◆ **Explore the material**
A. Which numbered items does the text on time series databases list under "Optimization Techniques for Time-Series Databases (25P)"? Give all of them in order, leaving out the numbers and the points in parentheses.
B. Do these statements agree with the text on time series databases: (i) Oracle and Mysql are great at storing large amounts of data; (ii) "Benchmarking Results" is marked with 2P in the outline; (iii) the scenario has a new observation every 1 second? Answer yes or no for each and quote the deciding words exactly.

Diplomarbeit zum Thema "Time Series Databases"

Introduction (3P)
1. Why Time-Series Databases? (1P)
2. Use Cases of Time-Series Databases (2P)
Overview of Popular Time-Series Databases (7P)
1. Comparison (3P)
How Time-Series Databases Work (2P)
1. Data Ingestion (0.5P)
2. Data Storage (0.5P)
3. Querying Mechanisms (1P)
TS & Cloud (2P)
1. Advantages/Disadvantages of Cloud Hosting
2. Hybrid
Optimization Techniques for Time-Series Databases (25P)
1. Compression Techniques (5P)
2. Indexing Techniques (5P)
3. Partitioning Techniques (5P)
4. Data Retention Strategies (5P)
5. Advantages of Low-Level Languages for TSDBs (5P)
Performance Measurement Overview (1P)
Benchmarking and Evaluation of Time-Series Databases (5P)
1. Benchmarking Methodology (2P)
2. Benchmarking Results (3P)
Discussion of Benchmark Results (2P)
TS & AI/Machine Learning (3P)
Conclusion & Usage in our project (1P)

Introduction

The amounts of data increase exponentially. Along the most used databases are Oracle and Mysql. Those databases are great at storing large amounts of data. What they leak in is the ability to select huge amounts of data over a long time period. Time series databases fill this gap. They are optimized to store and query large amounts of data over a long time period.

Why Time-Series Databases?

Conventional databases like Postgres are commonly used to handle large amounts of user data such as chats, accounts, and relationships. For even larger datasets, No-SQL databases like MongoDB are often horizontally scaled to accommodate nearly unlimited growth.

However, consider a scenario where logs are collected, stored and analyzed.

1000 sensors
every 1 second a new observation

one year has $31536000$ seconds

\text{1000} * 31536000 = 31536000000

That are 31 billion observations, for just one year. Even if this data doesn't need that much space, it can still lead to performance issues to query it. Time series databases can have a serious performance boost in this scenario.

◆ **Exercise data**

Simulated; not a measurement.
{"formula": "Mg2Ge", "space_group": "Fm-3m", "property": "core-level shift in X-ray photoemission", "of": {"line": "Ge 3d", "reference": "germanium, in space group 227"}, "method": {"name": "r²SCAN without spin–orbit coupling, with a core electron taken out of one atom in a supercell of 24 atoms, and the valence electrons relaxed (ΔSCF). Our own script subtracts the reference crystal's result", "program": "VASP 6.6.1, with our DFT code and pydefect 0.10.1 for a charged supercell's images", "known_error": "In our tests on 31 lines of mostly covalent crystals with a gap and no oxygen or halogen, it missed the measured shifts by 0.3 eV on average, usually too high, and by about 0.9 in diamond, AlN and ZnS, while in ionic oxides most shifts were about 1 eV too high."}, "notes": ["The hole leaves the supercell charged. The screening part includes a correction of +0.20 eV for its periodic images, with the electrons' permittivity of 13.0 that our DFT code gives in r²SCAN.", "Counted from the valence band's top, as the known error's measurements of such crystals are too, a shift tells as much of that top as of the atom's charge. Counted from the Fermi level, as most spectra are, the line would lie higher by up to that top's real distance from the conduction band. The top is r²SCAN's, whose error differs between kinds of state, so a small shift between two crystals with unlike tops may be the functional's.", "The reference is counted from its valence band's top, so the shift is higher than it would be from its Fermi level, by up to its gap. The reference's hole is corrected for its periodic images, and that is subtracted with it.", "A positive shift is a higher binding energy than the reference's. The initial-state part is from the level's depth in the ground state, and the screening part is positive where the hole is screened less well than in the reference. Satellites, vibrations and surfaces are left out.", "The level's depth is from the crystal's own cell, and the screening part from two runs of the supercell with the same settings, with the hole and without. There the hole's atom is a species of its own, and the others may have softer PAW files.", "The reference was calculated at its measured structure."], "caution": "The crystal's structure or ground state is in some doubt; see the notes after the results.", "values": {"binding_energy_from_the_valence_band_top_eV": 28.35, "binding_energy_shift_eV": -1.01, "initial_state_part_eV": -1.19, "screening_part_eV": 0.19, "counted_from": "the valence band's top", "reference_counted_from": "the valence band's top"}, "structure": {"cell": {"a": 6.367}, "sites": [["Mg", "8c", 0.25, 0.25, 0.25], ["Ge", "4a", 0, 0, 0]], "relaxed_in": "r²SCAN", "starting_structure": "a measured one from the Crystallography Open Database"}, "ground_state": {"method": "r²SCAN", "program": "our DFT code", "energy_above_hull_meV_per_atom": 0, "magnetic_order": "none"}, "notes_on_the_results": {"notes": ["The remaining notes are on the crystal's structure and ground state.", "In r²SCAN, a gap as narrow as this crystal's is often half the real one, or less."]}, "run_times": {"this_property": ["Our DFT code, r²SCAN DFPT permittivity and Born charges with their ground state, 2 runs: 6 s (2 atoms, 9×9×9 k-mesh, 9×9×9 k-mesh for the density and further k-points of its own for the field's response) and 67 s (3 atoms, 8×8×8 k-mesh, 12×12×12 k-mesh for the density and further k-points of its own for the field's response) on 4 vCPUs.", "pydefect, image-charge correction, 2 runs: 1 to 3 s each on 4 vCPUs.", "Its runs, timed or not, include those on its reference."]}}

◆ **Solutions to each task**
A.
- Compression Techniques
- Indexing Techniques
- Partitioning Techniques
- Data Retention Strategies
- Advantages of Low-Level Languages for TSDBs

B.
(i) Yes: "Those databases are great at storing large amounts of data."
(ii) No: "Benchmarking Results (3P)"
(iii) Yes: "every 1 second a new observation"